Agathe May: Le Miroir aux Alouettes
Galerie Catherine Putman PARIS | FRANCE
JAN 16, 2021 - MAR 13, 2021
These astonishing objects—traps used by hunters to attract larks—gave the popular expression that says what it has to say: the bird is seduced, attracted and fooled. The movement and 'supernatural' brightness of the object makes the bird attracted and incapable of resisting. The titles of the works exhibited use the name of the exhibition and then extend it by "Un Fil à la patte" (With Strings Attached). They are thus at the heart of the contemporary question represented here by faces focused on the ground and lit by the screens of portable computers and other digital devices. Faces in this raw light are hypnotised, absorbed by the source of energy, recreating as in Georges de La Tour's works an impression of a person surrounded by darkness.

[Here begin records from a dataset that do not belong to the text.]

PBE predicts that Cd₂HfZrO₆ (Fm3̄m) (remark: doubtful: it includes the strain energy of another functional's geometry) has a formation enthalpy of -2.22 eV per atom.
PBE gives In3CuSn (Cm) a formation enthalpy of 0.08 eV per atom.
PBE predicts that Y₃Si₂Cl (P3̄m1) (remark: doubtful: it includes the strain energy of another functional's geometry) has a formation enthalpy of -1.03 eV per atom.
r2SCAN+D3(BJ) predicts that LuAgSSe (I4₁md) (remark: doubtful: it includes the strain energy of another functional's geometry) has a formation enthalpy of -1.44 eV per atom.
LDA predicts that Ca₂AuAlO₄ (P4/mmm) (remark: doubtful: it includes the strain energy of another functional's geometry) has a formation enthalpy of -2.25 eV per atom.
MACE-MPA-0 (machine-learned potential) predicts that Sn₄S₂Se₃Te₃ (P3m1) (remark: doubtful: it includes the strain energy of another functional's geometry) has a formation enthalpy of -0.24 eV per atom.
PBE predicts that monoclinic NiP2 (C2/c) has a formation enthalpy of -0.39 eV per atom. Measurements on it find a formation enthalpy of -129.3 kJ/mol (298 K, relative to white phosphorus).
PET-OMat-S (machine-learned potential) gives YGa₂Al₃N₆ (Cm) a formation enthalpy of -1.05 eV per atom.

Simulation summary

Formula	Symmetry	Case	Theory	Result
Sn2IrMg	No. 63	-3% [001] uniaxial strain	PET-OMat-S (machine-learned potential)	strain energy 5.548 meV atom⁻¹; stress along the uniaxial loading direction (positive for tension) -2.767 GPa
PbNiTeO6	No. 149	-	HSE	theoretical VBM–CBM gap 1.2 eV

Simulation summary

| formula | symmetry | case | functional | calculated band gap [eV] |
|---|---|---|---|---|
| Cu2Al3 | P-3m1 | +2.4% shear strain between [11-20] and [0001] | TASK | 0.00 |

DFT results

r2SCAN (on a learned potential's structures, which DFT didn't relax again where its forces were small, with any size correction from that potential's own relaxations) predicts that cubic lithium oxide in Fm3̄m (ion: Li, by: vacancy, directions: 1) has a migration barrier for vacancy-mediated Li diffusion of 0.28 eV.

compound  space group  system  lab value  theory  theoretical electronic band gap [eV]
rock-salt NaCl  Fm-3m, cubic  [111] axis strained uniaxially by +3%  unstrained NaCl (Fm-3m): band gap 9.0 eV (approximate value)  PBE+D3  5.0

1. Pb7SbS8 (space group No. 8), close pair: DFT-PBEsol shortest Sb–Sb distance 4.229 angstrom
2. In2Ga6Te2SbSe5 (space group Cm), far pair: PBE+D3(BJ) shortest Sb–Sb distance 6.889 angstrom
RuPd2O6 [P-31m] / PBEsol+DMFT / maximum long-time d-shell magnetic moment in the paramagnetic phase: 1.669 Bohr magnetons / instantaneous d-shell moment (maximum over sites): 2.075 Bohr magnetons
SnTeS4 [Pmn21], In_Te defect, 1 of 4 replaced / SCAN+rVV10 (remark: doubtful: the moment doesn't fit the electron count, so bands are partly filled on this k-mesh) / total spin moment per cell: 0.555 Bohr magnetons / maximum atom-resolved spin moment: 0.050 Bohr magnetons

In "La Caverne", an ultra-connected man, dulled, is fettered and dependent on an entwined network of cables and connections. He no longer has the need to face the reality of the world. Virtual things and beings are enough for him. His eyes are used to the light of a computer screen and no longer see the sky. He lives in grogginess. "Le Rideau" (The Curtain) is closed: an imitation world is better, even if we know that it is insufficient and unsound. As a counterpoint to these works, women seem to gain a more courageous and solar position, more anchored to "Entre ciel et terre" (Between Sky and Earth) in spite of the constraints, traps and obstacles that they are used to, and live in a shrunken world that has become "Un si petit jardin" (Such a Small Garden). Children continue to build their "Cabane" (Hut) still dreaming of their future adult lives.

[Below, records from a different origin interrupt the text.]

Computed values

Q: What does HSE give for BiAsO4 [I41/amd]?
A: The calculated smallest valence-to-conduction band separation at the same k-point is 4.92 eV and the calculated fundamental gap including spin–orbit effects is 4.02 eV.

Task: estimate the r2SCAN+rVV10 result for ordered BiI0.5Br0.5 [C2/m].
Answer: maximum eigenvalue of the hole effective-mass tensor 4.16 m0, splitting between the top two valence bands at the VBM 0.41 eV, minimum interband spacing to the next-higher band over near-edge electron states 0.43 eV, closest approach in energy of the top valence band to the next lower band around the VBM 0.31 eV and larger of the average electron and hole effective masses 0.65 m0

DFT results

Within r²SCAN+rVV10, MnSc$_4$S$_5$ (space group I4/m, tetragonal) is found to have a formation enthalpy of -1.93 eV per atom.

DFT results

| Compound | Symmetry | Case | Method | Remark | Result |
|---|---|---|---|---|---|
| NbMoCo | Cm | at 7.5 GPa | DFT-r2SCAN | - | longest Mo bond length in the first coordination shell 3.038 Å; ΔV/V_0 -3.193 % |
| SnS2 | - | sheet, -2.4% biaxial strain in its plane | DFT-PBEsol | - | conduction band minimum below the vacuum level 5.06 eV |
| IrCoPb2 | P4/mmm | - | TASK | - | net spin moment 0.53 μB/atom |
| ZrIrCo4 | F-43m | +1.5% uniaxial strain along [001] | DFT-PBEsol | - | electronic density of states near the Fermi level (within about 0.2 eV) 1.264 states/eV per atom; spin polarisation of the electronic states near the Fermi level -64.21 %; maximum atom-resolved spin moment 1.453 μB; magnetocrystalline anisotropy energy E_MCA (positive favors an easy axis) 0.104 meV atom⁻¹; magnetocrystalline anisotropy energy per unit volume (positive values favor an easy axis) 1.327 MJ/m³; element-resolved orbital moment for the most magnetic element 0.059 μB |
| CoTi2VO6 | R3 | - | PBE+U | - | net spin moment 0.00 μB/atom |
| V2FeGaN | P4/mmm | - | DFT (LDA) | - | calculated E_gap 0.00 eV |
| CrCo3 | I4/mmm | (001) plane strained biaxially by +0.5% | DFT-PBEsol | doubtful | cell volume per atom 10.3 Å³/atom |
| Hf2ZrCo4Ge2Si2 | Immm | - | r2SCAN+rVV10 | - | cell volume per atom 14.0 Å³/atom |
| Ag2Cr3TaS8 | R-3m | spins parallel | DFT-HSE06 | - | maximum atom-resolved spin moment 3.032 μB |
| Ag2B | P63/mmc | - | DFT-HSE06 | - | ΔE_f 0.86 eV atom⁻¹ |
| Rh3Zn2Sb | P-3m1 | under uniaxial strain of -1.6% in the [11-20] direction | DFT-PBEsol | - | electronic density of states near the Fermi level (within about 0.2 eV) 0.410 states/eV per atom |
| NbW4Mo5 | P4/mmm | under uniaxial strain of +2% in the [001] direction | r2SCAN+rVV10 | - | electronic density of states near the Fermi level (within about 0.2 eV) 0.576 states/eV per atom |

Calculated properties

r²SCAN gives NaScSn2O6 (R3, #146) an average volume per atom of 12 Å³/atom.
MACE-MPA-0 (machine-learned potential) gives CaCO3 (P-1) an average volume per atom of 13 Å³/atom. Experimentally, it has a volume of 12.03 Å³/atom (295 K, diffraction).
r²SCAN predicts that Hf4ZrC5 (I4/mmm, #139) has an average volume per atom of 13 Å³/atom.
GGA-PBEsol gives Cs2MgBr3Cl (Immm, #71) an average volume per atom of 34 Å³/atom.
GGA-PBEsol gives Ni3PdCu (Cmcm) an average volume per atom of 11 Å³/atom.
PET-OMat-S (machine-learned potential) predicts that Mn2Co3Si (Cmmm, #65) has an average volume per atom of 11 Å³/atom.
SevenNet-0 (machine-learned potential) predicts that ZnAg (Fd-3m, #227) has an average volume per atom of 17 Å³/atom. In experiments on ZnAg (Pm-3m), the volume is 15.72 Å³/atom (diffraction).
HSE predicts that YbAsO4 (ytterbium orthoarsenate) (I41/amd, #141) has an average volume per atom of 13 Å³/atom. When it is measured, the volume is 12.64 Å³/atom (293 K, diffraction).
r²SCAN predicts that In10Sn4Bi (I4/m, #87) has an average volume per atom of 31 Å³/atom.
PET-MAD-S 1.6 (machine-learned potential) predicts that SrAu2SnSe2S2 (C2) (remark: doubtful: it relaxed to a cell whose proportions differ from the given one's by over 8%) has an average volume per atom of 28 Å³/atom.
GGA-PBEsol gives CrB-type niobium monoboride an average volume per atom of 11 Å³/atom. In the lab, it shows a volume of 11.39 Å³/atom (diffraction).
GGA-PBEsol predicts that Ta3In (P4/mmm, #123) has an average volume per atom of 18 Å³/atom.
HSE gives Ag3PTe4 (Pmn21, #31) an average volume per atom of 31 Å³/atom.
r²SCAN gives MoRhPt (I4mm, #107) an average volume per atom of 15 Å³/atom.
HSE predicts that MgNiO3 (R-3, #148) has an average volume per atom of 9 Å³/atom.
PET-OMat-S (machine-learned potential) gives Mg6SSe5 (C2/m, #12) an average volume per atom of 20 Å³/atom.
r2SCAN+D3(BJ) predicts that SnTiPtSe6 (P312) has an average volume per atom of 24 Å³/atom.
SevenNet-0 (machine-learned potential) gives Ce2SO3 (Pn-3m) an average volume per atom of 16 Å³/atom.
PET-MAD-S 1.6 (machine-learned potential) gives Hf2Ru (P4/mmm, #123) an average volume per atom of 19 Å³/atom.
HSE gives AgGaSeSO8 (Cm, #8) an average volume per atom of 14 Å³/atom.
GGA-PBEsol gives FeB2 (iron diboride) (P63/mmc, #194) an average volume per atom of 8 Å³/atom. Experiment gives FeB2 (P6/mmm) a volume of 8.12 Å³/atom (diffraction).
GGA-PBEsol gives Ru4Pt3 (I4/mmm) an average volume per atom of 14 Å³/atom.
BLYP gives Zr6RuIn2 (P-62m, #189) an average volume per atom of 23 Å³/atom.
r²SCAN predicts that Ti2Nb4Mo8AlAg (C2/m, #12) has an average volume per atom of 16 Å³/atom.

An animal observes the human being in almost every engraving. While humans take shelter by making do with the illusory and become blind, deaf and dumb, animals are the most lucid and the most able to judge the folly of men. This is a curious exhibition where all the themes can be seen against the background of past or present situation events. But they always contain a measure of premonition when you examine the dates of the works—from 2016 to 2019. The show finishes with "À fleur de peau" (Thin Skin and Sensitive) in which the artist shows herself as if on a pyre, burned by the information in a daily paper, blocking her ears and refusing to see, no longer to able put up with the dramas, complaints and pains of the world. The saying "Le Miroir aux alouettes" shifts towards another proverb: 'faire l’autruche' (to bury one's head in the sand). There's nothing new in the world. Each exhibition by the artist shows her extreme sensitivity to the world and her critical view of contemporary society.